I don't personally see in black and white as such. I look at the forms and objects in the frame, and let tonal relationships fall where they may.

Consider:



I was in a gaming shop here in Bellingham (we have at least 3 of these, and probably more). This particular shop hosts collectible-card-game play, Magic: The Gathering and so on. I'd been shooting a little portfolio which was really about living authentically and intensely. A bunch of kids playing Magic are definitely doing that -- nobody plays Magic to get girls and look cool. You play Magic because you think it's fun. It had long occurred to me that I should go take some photos.

I went in to the shop with a few criteria. I wanted it clear what was going on. I wanted a sense of intensity and action. I wanted to protect the anonymity of the kids. I'd already settled on dutch tilt for every single frame (basically because fuck those pedants who say it's a bad idea). So, it really came down to hands and cards and a tilted camera.

And so I shot a bunch of frames, looking for pleasing framing of the hands. One set of hands, two sets of hands. I was looking for motion, action, intensity.

The issues of black and white appear nowhere here, although that was the target (I don't really use color). I was confident that I could separate what needed to be separated in the conversion process, by selecting the right "color filter" (or sliding a slider, or whatever). This project mostly used a red filter to make the skin tones bright in the frame. I was looking for that contrast, that pop, to underline the idea of intensity.
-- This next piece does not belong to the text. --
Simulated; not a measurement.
{"formula": "HfS3", "space_group": "P2_1/m", "property": "spin–orbit splittings at the band edges", "method": {"name": "r²SCAN with spin–orbit coupling", "program": "dft", "known_error": "In our tests on 11 semiconductors with no atom heavier than tellurium, r²SCAN's split-off energies were typically 5% under the measured ones (in Carrier and Wei, arXiv:cond-mat/0403409), while its gaps are usually too narrow, and its spin splittings have had only one test against measurement (Sakano et al., arXiv:1205.3005)."}, "notes": ["The bands, and so the gap, were made self-consistent with spin–orbit coupling, with no atom moved.", "The crystal has an inversion, which with time reversal keeps every level twofold, so no band's spins are split.", "Coordinates of k are in the reciprocal axes of the conventional cell.", "The remaining notes are on the crystal's structure and ground state.", "The gap in r²SCAN+rVV10 is typically 20 to 30% too narrow, by our tests."], "structure": {"cell": {"a": 5.104, "b": 3.596, "c": 8.987, "beta": 97.43}, "sites": [["Hf", "2e", 0.2149, 0.25, 0.3453], ["S", "2e", 0.0302, 0.25, 0.8277], ["S", "2e", 0.6233, 0.25, 0.8301], ["S", "2e", 0.7377, 0.25, 0.4466]], "relaxed_in": "r²SCAN+rVV10", "starting_structure": "a calculated one from the Materials Project"}, "values": {"r²SCAN_gap_without_the_coupling_eV": 1.44, "r²SCAN_gap_with_the_coupling_eV": 1.44, "valence_top_at": "near k = (0.21, 0, −0.05)", "conduction_bottom_at": "zone-boundary point k = (0, 0, 0.5)", "valence_spin_splitting_meV": 0, "valence_spin_splitting_coefficient_α_eV_Å": 0, "conduction_spin_splitting_meV": 0, "conduction_spin_splitting_coefficient_α_eV_Å": 0}, "measured": ["Measured: band gap 1.95 eV.", "Measured: optical gap 2.8 eV (ZrSe3 type, optical absorption)."], "ground_state": {"method": "r²SCAN+rVV10", "program": "dft", "energy_above_hull_meV_per_atom": 0, "magnetic_order": "none"}, "notes_on_the_results": {"notes": ["Without the coupling, neither edge is a threefold level that lies clear of the other bands, so no split-off energy is given."]}, "run_times": {"this_property": ["r²SCAN single point, 2 runs (8 atoms): 3 s (60 k-points) and 7 s (252 k-points) on 4 vCPUs (AMD EPYC).", "r²SCAN single point with band energies, 3 runs (8 atoms, 60 k-points): from 4 s (bands at 11 k-points) to 8 s (bands at 126 k-points) on 4 vCPUs (AMD EPYC), summing to 17 s.", "r²SCAN+SOC single point with band energies (8 atoms, 60 k-points, with a search for the band edges): 83 s on 16 vCPUs (AMD EPYC).", "Together these used 24 vCPU-minutes."]}}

The upper hand isn't separated from the blown highlights, and incidentally the highlights are wildly blown. I am sure that in a camera club or a critique forum I'd be panned for those two things. But do you know how much I care? Guess! I bet you can guess!

The picture succeeds for my purposes. The lack of separation does not conceal anything. The picture is not hard to understand as a result of it, there are no mysteries about where the hand ends and the white stuff starts, and anyways it doesn't even matter. That's not the point.

There are certainly people out there who at any rate claim to pre-visualize fine detail concerning the actual tonal placement in the desired outcome. I am not one of those people. I am pretty sure about the big tones, the bright sky, the dark shadows. The big tonal changes are what really matter anyways, the largest contrasts are the ones that pop out.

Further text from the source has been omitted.